The event had a panel comprising Kwasi Abeasi, Chairman, Board of Directors of the Ghana Investment Promotion Centre (GIPC); Nana Osei Bonsu, CEO of Private Enterprise Federation; George Brakoh, Regional Manager, Local Supplier and Contractor Develpment, Newmont Ghana; David Addo Ashong, Founding Partner, Ashong Benjamin and Associates and Senyo Hosi, CEO of Chamber of Bulk Oil Distributors.
The panelists agreed that local content policies and regulations are important in bringing value and benefits to all stakeholders of the business-including shareholders, employees, suppliers and locals. The discussions bordered on policy coherence and predictability of fundamental condition required by investors.
Kwasi Abeasi was of the view that local content policies and regulations were important for certain industries, indicating that “local content regulations are genuine requests to share the benefits of businesses with the local population.”
Nana Osei Bonsu of PEF highlighted that local content policies usually cover four key elements: local contracts to provide local services and goods; providing local employment opportunities; local equity participation; and technology transfer. He stated that in the mining sector where Ghana has zero equity in companies operating in the sector, local content regulations were intended to share the value generated in the mining sector with Ghanaians. Nana Osei Bonsu cited the good example of Technip FMC, an upstream oil and gas service provider,that had invested in training local engineers, instead of using mostly foreign engineers.
Senyo Hosi of the Bulk Oil Distribution Chamber indicated that given Ghana’s infrastructure shortfall, huge investments is required from the private sector to fill the gap. He indicated that while the country increased its investment attraction activities, some of the local content policies had the potential to turn investors away. He cited policy incoherence regarding local content policy that had given investors wrong signals. He stated that local content policies had been helpful in promoting Ghanaian participation in the downstream oil and gas sector, however, he also noted that those foreign investors who had trail-blazed those sectors like Shell and Total, must be protected from inimical local content policies as they had over the years built local capacity.
George Brakoh of Newmont Ghana stated that local content policies must have a fine balance between meeting the supply needs of investors and the competence of local suppliers. In his view, companies like Newmont tend to benefit when they are able to obtain their required supplies locally. However, he stated that having supplies of poor quality have ripple implications in their supply chain. George recounted that Newmont had invested over the past 11 years in local content policies and have started reaping the benefits.

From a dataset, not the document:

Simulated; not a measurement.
{"formula": "Y2Ni5Pt5", "space_group": "Pmmm", "property": "magnetocrystalline anisotropy and orbital moments", "method": {"name": "r²SCAN with spin–orbit coupling, by second variation with a local stand-in for r²SCAN's exchange–correlation kernel in the spins' response", "program": "dft", "known_error": "On 20 ferromagnetic metals in our tests, given their measured structures and orders, it had the measured easy direction for 15 and the anisotropy constant within a factor of two for 10, but another order can reverse its sign."}, "notes": ["Orbital moments are means over a site's atoms, within atomic spheres, in second variation, and positive where parallel to the atom's spin.", "The finest k-mesh has 5,832 points, with 111 empty bands and a smearing of 0.1 eV.", "The anisotropy is for 0 K, and includes the dipolar energy. We haven't tested the orbital moments against measurements.", "An element's sites are numbered as they come in the structure.", "The remaining notes are on the crystal's structure and ground state.", "r²SCAN can give a metal moments that are too large, or that the real one lacks, and can choose the wrong order."], "caution": "Some of these results are doubtful; see the notes after them.", "structure": {"cell": {"a": 4.233, "b": 4.99, "c": 8.954}, "sites": [["Y", "1a", 0, 0, 0], ["Y", "1g", 0, 0.5, 0.5], ["Ni", "1d", 0.5, 0, 0.5], ["Ni", "4v", 0.5, 0.2495, 0.2589], ["Pt", "1f", 0.5, 0.5, 0], ["Pt", "2q", 0, 0, 0.3347], ["Pt", "2r", 0, 0.5, 0.18]], "relaxed_in": "r²SCAN", "starting_structure": "a calculated one from the Alexandria database"}, "values": {"anisotropy_constant_MJ_per_m3": 0.11, "anisotropy_energy_meV_per_magnetic_atom": 0.025, "easy_axis": "b", "hard_axis": "c", "direction_is_clear_of_the_k_point_error": false, "spin_magnetisation_T": 0.21, "orbital_moments_μB": {"spins along b": {"Y1": -0.001, "Ni1": 0.023, "Ni2": 0.018, "Pt1": 0.019, "Pt2": 0.053, "Pt3": 0.034}, "spins along a": {"Y1": -0.002, "Ni1": 0.053, "Ni2": 0.044, "Pt1": 0.042, "Pt2": 0.027, "Pt3": 0.019}}}, "ground_state": {"method": "r²SCAN", "program": "dft", "energy_above_hull_meV_per_atom": 53, "magnetic_order": "ferromagnetic"}, "notes_on_the_results": {"notes": ["Spin–orbit coupling is added to the collinear state by second variation. In r²SCAN the spin moments within atomic spheres are Y1 −0.04, Y2 −0.04, Ni1 0.71, Ni2 0.66, Pt1 0.12, Pt2 0.16, Pt3 0.12 μB.", "The easiest direction comes out as b. Spins along a cost 0.025 meV per magnetic atom more, and along c, the hardest, 0.033. The barrier between the first two is K = 0.106 MJ/m³, to within about 0.197 from the k-points and their smearing. K is too near its error, so which direction is easier isn't settled.", "In meV per magnetic atom, the energy along a less that along b is made of +0.022 from spin–orbit coupling in second variation and +0.003 from the dipolar fields of every atom's moment (without a sample's shape). Half the change in each element's spin–orbit energy is Y +0.004, Ni −0.163, Pt +0.071. That splits what two elements cause together equally between them, and would add up to the first part if second order were exact. Here the shares add up to −0.088, which is far from it, so they are at best a rough guide to which element causes the anisotropy.", "The anisotropy field 2|K|/M would be 1.25 T and the hardness 1.71, but no field, magnetic hardness or energy product is given as a value, since K's sign isn't settled.", "The elements' parts add up to far more than the first part, as second order isn't enough, so second variation may be far off a self-consistent result."]}, "run_times": {"this_property": ["r²SCAN single point with force-theorem magnetic anisotropy, 3 runs (12 atoms, 216 k-points, spin-polarised): from 62 s to 5.4 min (5,832-point k-mesh for the non-self-consistent bands) on 16 vCPUs (AMD EPYC), summing to 9.1 min.", "pymatgen, Ewald sums of magnetic dipoles: 1 s on 4 vCPUs (AMD EPYC).", "Together these used 2.4 vCPU-hours."]}}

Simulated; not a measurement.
{"formula": "Y3PdPt", "space_group": "P-1", "property": "relaxed structure and formation energy", "method": {"name": "r²SCAN", "program": "dft", "known_error": "On alloys and other crystals with few anions or none in our tests, it missed measured formation enthalpies by 0.05 eV per atom and volumes by 1.5% on average. Its competing phases and elements may have used any of our builds. Put on one zero, their energies agreed within 0.13 meV per atom in nine of ten, but about one magnetic run in fifty ended in another state."}, "notes": ["A learned potential took the relaxation's first steps, and DFT finished it. No distortion of lower symmetry was looked for, except any that an order of spins or orbitals brings, so the crystal may be unstable against one.", "The values with spin–orbit coupling rest on a further run, with no atom moved. All the others leave it out.", "The hull is built from a list of measured and predicted phases of these elements, in the same method. Most of those were relaxed by a learned potential and then loosely by DFT, which in a few left the potential's cell as it was.", "In our tests the cohesive energies of 22 transition metals missed by 0.4 eV per atom on average, and a compound carries its elements' errors in proportion.", "The states at the Fermi level are averaged over about 0.1 eV.", "A label such as Y1 counts that element's sites, in the structure's order.", "The formation energy is relative to hcp Y (ferromagnetic in r²SCAN, unlike the real metal; the moments lower that metal by about 40 meV per Y atom), fcc Pd (ferromagnetic in r²SCAN, unlike the real metal; the moments lower that metal by about 10 meV per Pd atom) and fcc Pt.", "Our list of phases has no other structure of this formula, so none was compared."], "values": {"formation_energy_eV_per_atom": -0.871, "energy_above_hull_meV_per_atom": 96, "cohesive_energy_eV_per_atom": 5.3, "band_gap_eV": 0.0, "states_at_fermi_level_per_eV_per_atom": 0.85, "unenhanced_sommerfeld_coefficient_mJ_per_K2_per_mol_of_atoms": 2.01, "density_g_per_cm3": 7.35, "volume_Å3_per_atom": 25.68, "magnetic_order": "none", "formation_energy_with_spin_orbit_eV_per_atom": -0.864, "band_gap_with_spin_orbit_eV": 0.0, "states_at_fermi_level_with_spin_orbit_per_eV_per_atom": 0.82, "dimensions_of_bonding": 3, "is_polar": false, "nearest_neighbours_Å": {"Pd–Pd": 2.81, "Y–Pt": 2.84}, "neighbours": {"Y1": "2 Pt at 2.93 and 2.98 Å, 3 Pd (2 at 2.97 and 1 at 3.06 Å) and 8 Y at 3.59 to 3.86 Å", "Y2": "3 Pt (1 at 2.91, 1 at 2.95 and 1 at 2.98 Å), 2 Pd at 2.99 and 3.00 Å and 7 Y at 3.58 to 3.74 Å", "Y3": "2 Pt at 2.84 and 2.85 Å, 2 Pd at 2.87 and 2.92 Å and 8 Y at 3.58 to 3.79 Å", "Pd": "1 Pd at 2.81 Å and 7 Y at 2.87 to 3.06 Å", "Pt": "7 Y at 2.84 to 2.98 Å and 1 Pt at 2.91 Å"}, "shortest_distances_of_other_pairs_Å": {"Pd–Pt": 3.74}, "lowest_mixture_of_other_formulas": [{"formula": "Y2Pt", "space_group": "Pnma", "share_of_atoms": 0.6, "formation_energy_eV_per_atom": -0.998, "structure_is_from": "the Materials Project"}, {"formula": "YPd", "space_group": "Cmcm", "share_of_atoms": 0.4, "formation_energy_eV_per_atom": -0.921, "structure_is_from": "the Materials Project"}], "energy_above_that_mixture_meV_per_atom": 96}, "structure": {"cell": {"a": 5.545, "b": 7.138, "c": 7.117, "alpha": 97.95, "beta": 112.66, "gamma": 90.64}, "sites": [["Y", "2i", 0.0541, 0.167, 0.3375], ["Y", "2i", 0.2755, 0.656, 0.3343], ["Y", "2i", 0.4002, 0.2532, 0.9951], ["Pd", "2i", 0.456, 0.9824, 0.6786], ["Pt", "2i", 0.239, 0.4848, 0.6776]], "relaxed_in": "r²SCAN", "before_relaxation": {"source": "a calculated one from the Alexandria database", "space_group": "P-1", "cell": {"a": 5.576, "b": 7.14, "c": 7.151, "alpha": 97.82, "beta": 112.73, "gamma": 90.57}, "sites": [["Y", "2i", 0.0531, 0.1653, 0.3359], ["Y", "2i", 0.2763, 0.6551, 0.3333], ["Y", "2i", 0.397, 0.2533, 0.9959], ["Pd", "2i", 0.4546, 0.983, 0.6783], ["Pt", "2i", 0.2378, 0.4853, 0.678]]}}, "notes_on_the_results": {"notes": ["No lower state came from starting with parallel or opposed spins."]}, "run_times": {"relaxation_and_ground_state": ["The learned potential PET-MAD, first guess at the structure, which DFT may not use (10 atoms): 10 s on 4 vCPUs (Intel Xeon).", "r²SCAN single point (10 atoms, 48 k-points, spin-polarised): 56 s on 4 vCPUs (Intel Xeon).", "r²SCAN single point, 18 runs (10 atoms): from 10 s to 33 s (both of those: 150 k-points, spin-polarised, light settings) on 16 vCPUs, summing to 5.2 min.", "r²SCAN relaxation (10 atoms, 160 k-points, 6 steps): 20 s on 16 vCPUs (AMD EPYC).", "r²SCAN single point with band energies (10 atoms, 180 k-points, bands at 466 k-points): 20 s on 16 vCPUs (AMD EPYC).", "r²SCAN single point with density of states (10 atoms, 72 k-points, 576-point k-mesh for the density of states): 9 s on 16 vCPUs (AMD EPYC).", "r²SCAN+SOC single point with density of states (10 atoms, 72 k-points, 576-point k-mesh for the density of states): 55 s on 16 vCPUs (AMD EPYC).", "Together these used 1.9 vCPU-hours."]}}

David Addo Ashong; a legal practitioner, indicated that most of his clients who are investors have raised concerns about an emergence of multiple local content regulations which he said is quite confusing. Also, according to him, there is a worrying situation where some of the local content policies are targeting ownership and equity participation which could turn investors away. He suggested that Ghana should consider a comprehensive local content policies.
Nana Osei Bonsu encouraged businesses to engage policy makers through their business chambers and raise red flags on implementation challenges with policies and regulations such as the local content laws.
Participants at the event also raised concerns about the cost of complying with the increasing number of local content regulations especially in the oil and gas sector. They also raised concerns about some new local content regulations that seemed to have retrospective effect especially on companies that had already made investment. They argued that existing contracts must protected to ensure continuity and investor confidence.
This AMCHAM-EBO joint event is to create a platform for dialogue among investors on issues that affect their business with the appropriate authorities capable of delivering solutions.